WORK TO COMPLETE = Take the data below and extract the lines from the one with "B 4.95 9.183 14.411" to the one with "Relaxed structures: Sr3Ir2O7", inclusive, exactly as written.

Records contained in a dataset
Segment Open

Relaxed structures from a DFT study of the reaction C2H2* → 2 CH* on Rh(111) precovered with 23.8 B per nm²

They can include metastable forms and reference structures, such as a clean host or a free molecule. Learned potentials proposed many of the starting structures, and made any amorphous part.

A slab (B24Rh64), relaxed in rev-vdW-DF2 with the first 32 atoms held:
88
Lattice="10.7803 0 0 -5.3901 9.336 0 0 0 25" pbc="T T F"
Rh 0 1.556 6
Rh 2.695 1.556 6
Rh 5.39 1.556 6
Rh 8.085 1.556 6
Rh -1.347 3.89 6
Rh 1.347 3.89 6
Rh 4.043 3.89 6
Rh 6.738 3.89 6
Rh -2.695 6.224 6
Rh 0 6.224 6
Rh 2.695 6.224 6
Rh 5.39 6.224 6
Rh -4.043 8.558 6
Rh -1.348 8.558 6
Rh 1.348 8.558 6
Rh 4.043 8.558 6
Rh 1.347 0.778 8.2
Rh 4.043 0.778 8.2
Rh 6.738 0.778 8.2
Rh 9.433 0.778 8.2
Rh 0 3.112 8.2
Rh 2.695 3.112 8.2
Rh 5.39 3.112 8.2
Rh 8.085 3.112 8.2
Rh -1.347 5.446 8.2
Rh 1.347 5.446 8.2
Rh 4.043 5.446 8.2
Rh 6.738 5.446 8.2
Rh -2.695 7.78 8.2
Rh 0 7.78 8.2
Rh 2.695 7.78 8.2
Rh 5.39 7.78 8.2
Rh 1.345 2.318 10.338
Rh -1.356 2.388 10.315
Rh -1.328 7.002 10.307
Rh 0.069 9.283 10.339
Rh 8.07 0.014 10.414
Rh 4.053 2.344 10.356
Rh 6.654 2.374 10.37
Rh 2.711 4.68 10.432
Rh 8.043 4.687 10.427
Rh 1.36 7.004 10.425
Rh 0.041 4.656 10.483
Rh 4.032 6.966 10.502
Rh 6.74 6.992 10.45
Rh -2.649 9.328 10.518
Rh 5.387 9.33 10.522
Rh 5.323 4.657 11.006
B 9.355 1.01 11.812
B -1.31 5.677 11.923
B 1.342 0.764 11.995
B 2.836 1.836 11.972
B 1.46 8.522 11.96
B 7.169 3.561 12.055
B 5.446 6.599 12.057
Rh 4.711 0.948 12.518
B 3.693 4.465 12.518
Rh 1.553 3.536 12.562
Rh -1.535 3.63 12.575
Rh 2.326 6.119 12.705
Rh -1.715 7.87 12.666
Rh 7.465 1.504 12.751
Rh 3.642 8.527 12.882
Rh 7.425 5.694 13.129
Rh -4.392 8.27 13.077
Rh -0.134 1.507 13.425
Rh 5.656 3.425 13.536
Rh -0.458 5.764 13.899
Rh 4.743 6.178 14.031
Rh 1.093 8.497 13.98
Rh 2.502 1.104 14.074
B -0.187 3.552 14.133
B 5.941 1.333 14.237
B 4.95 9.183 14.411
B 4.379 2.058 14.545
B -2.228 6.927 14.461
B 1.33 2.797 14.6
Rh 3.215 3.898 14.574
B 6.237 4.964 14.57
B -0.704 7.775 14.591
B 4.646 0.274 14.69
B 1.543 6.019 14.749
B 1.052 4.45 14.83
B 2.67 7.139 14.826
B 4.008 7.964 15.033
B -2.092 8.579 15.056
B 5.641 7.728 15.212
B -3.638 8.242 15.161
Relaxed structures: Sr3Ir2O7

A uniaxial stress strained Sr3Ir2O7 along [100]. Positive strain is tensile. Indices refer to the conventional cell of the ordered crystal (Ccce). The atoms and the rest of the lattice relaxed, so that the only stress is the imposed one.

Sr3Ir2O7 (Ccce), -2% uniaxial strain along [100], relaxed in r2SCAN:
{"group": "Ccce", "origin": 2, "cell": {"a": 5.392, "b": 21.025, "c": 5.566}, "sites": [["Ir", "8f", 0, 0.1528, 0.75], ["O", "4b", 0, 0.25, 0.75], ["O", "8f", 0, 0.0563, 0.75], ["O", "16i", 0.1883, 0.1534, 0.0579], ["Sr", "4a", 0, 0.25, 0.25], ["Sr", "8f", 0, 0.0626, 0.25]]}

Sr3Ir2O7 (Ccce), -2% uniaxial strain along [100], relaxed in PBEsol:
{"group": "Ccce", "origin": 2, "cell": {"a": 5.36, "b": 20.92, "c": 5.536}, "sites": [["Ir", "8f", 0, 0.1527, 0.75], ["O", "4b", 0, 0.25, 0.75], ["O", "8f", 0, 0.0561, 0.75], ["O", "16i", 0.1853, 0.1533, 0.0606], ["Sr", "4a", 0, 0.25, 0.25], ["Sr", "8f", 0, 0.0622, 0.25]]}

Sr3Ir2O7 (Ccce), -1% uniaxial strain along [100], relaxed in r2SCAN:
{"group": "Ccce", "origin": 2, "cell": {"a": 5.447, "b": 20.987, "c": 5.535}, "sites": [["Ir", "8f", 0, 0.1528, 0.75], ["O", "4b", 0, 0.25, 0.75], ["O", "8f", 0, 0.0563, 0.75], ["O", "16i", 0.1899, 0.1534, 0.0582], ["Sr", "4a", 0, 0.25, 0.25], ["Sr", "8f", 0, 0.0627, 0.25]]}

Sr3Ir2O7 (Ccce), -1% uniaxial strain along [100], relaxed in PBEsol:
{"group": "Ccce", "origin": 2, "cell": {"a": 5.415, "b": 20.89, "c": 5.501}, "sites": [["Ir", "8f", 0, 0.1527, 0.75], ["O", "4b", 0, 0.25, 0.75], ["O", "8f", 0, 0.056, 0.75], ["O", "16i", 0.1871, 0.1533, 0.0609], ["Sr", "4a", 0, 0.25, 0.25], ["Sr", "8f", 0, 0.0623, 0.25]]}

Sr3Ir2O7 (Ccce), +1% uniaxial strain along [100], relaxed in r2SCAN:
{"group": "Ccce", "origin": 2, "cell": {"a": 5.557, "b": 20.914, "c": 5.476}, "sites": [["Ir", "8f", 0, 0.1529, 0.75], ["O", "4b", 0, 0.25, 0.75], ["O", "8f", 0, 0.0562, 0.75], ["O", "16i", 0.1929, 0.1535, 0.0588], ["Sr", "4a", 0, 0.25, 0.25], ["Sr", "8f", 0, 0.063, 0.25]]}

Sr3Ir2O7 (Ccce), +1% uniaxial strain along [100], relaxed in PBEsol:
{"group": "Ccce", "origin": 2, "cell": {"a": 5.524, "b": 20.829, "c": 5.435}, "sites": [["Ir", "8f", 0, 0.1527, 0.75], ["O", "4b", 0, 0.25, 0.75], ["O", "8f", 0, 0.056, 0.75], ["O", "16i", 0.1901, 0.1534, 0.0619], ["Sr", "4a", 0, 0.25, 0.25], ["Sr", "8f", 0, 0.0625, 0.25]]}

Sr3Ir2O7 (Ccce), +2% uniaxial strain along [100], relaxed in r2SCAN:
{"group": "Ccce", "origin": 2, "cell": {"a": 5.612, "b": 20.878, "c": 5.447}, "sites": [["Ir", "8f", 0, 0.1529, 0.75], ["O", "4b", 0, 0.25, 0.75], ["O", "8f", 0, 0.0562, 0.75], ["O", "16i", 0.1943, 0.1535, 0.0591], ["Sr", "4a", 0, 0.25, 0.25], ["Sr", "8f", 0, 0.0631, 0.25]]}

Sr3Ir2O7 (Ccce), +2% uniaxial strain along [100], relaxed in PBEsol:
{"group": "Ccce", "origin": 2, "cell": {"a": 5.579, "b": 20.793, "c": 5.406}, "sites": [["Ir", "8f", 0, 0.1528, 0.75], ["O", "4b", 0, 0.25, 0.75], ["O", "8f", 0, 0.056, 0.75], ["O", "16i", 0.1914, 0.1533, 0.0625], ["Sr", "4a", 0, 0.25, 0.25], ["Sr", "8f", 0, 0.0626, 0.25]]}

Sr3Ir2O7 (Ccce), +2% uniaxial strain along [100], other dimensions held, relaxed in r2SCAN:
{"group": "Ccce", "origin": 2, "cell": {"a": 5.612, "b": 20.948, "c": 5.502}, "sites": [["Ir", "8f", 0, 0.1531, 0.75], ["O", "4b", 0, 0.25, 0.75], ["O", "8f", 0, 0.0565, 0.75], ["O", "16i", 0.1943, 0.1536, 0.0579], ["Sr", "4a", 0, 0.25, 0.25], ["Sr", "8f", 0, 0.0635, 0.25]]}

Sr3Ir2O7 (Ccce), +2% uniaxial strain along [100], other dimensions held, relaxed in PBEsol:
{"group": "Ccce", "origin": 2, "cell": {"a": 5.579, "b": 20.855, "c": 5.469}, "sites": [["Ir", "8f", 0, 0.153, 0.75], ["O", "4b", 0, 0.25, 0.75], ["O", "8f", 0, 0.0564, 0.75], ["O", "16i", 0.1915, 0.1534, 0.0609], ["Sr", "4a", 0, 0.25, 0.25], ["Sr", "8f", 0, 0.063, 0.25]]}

Segment Closed

RESPONSE TO THE EXERCISE =
B 4.95 9.183 14.411
B 4.379 2.058 14.545
B -2.228 6.927 14.461
B 1.33 2.797 14.6
Rh 3.215 3.898 14.574
B 6.237 4.964 14.57
B -0.704 7.775 14.591
B 4.646 0.274 14.69
B 1.543 6.019 14.749
B 1.052 4.45 14.83
B 2.67 7.139 14.826
B 4.008 7.964 15.033
B -2.092 8.579 15.056
B 5.641 7.728 15.212
B -3.638 8.242 15.161
Relaxed structures: Sr3Ir2O7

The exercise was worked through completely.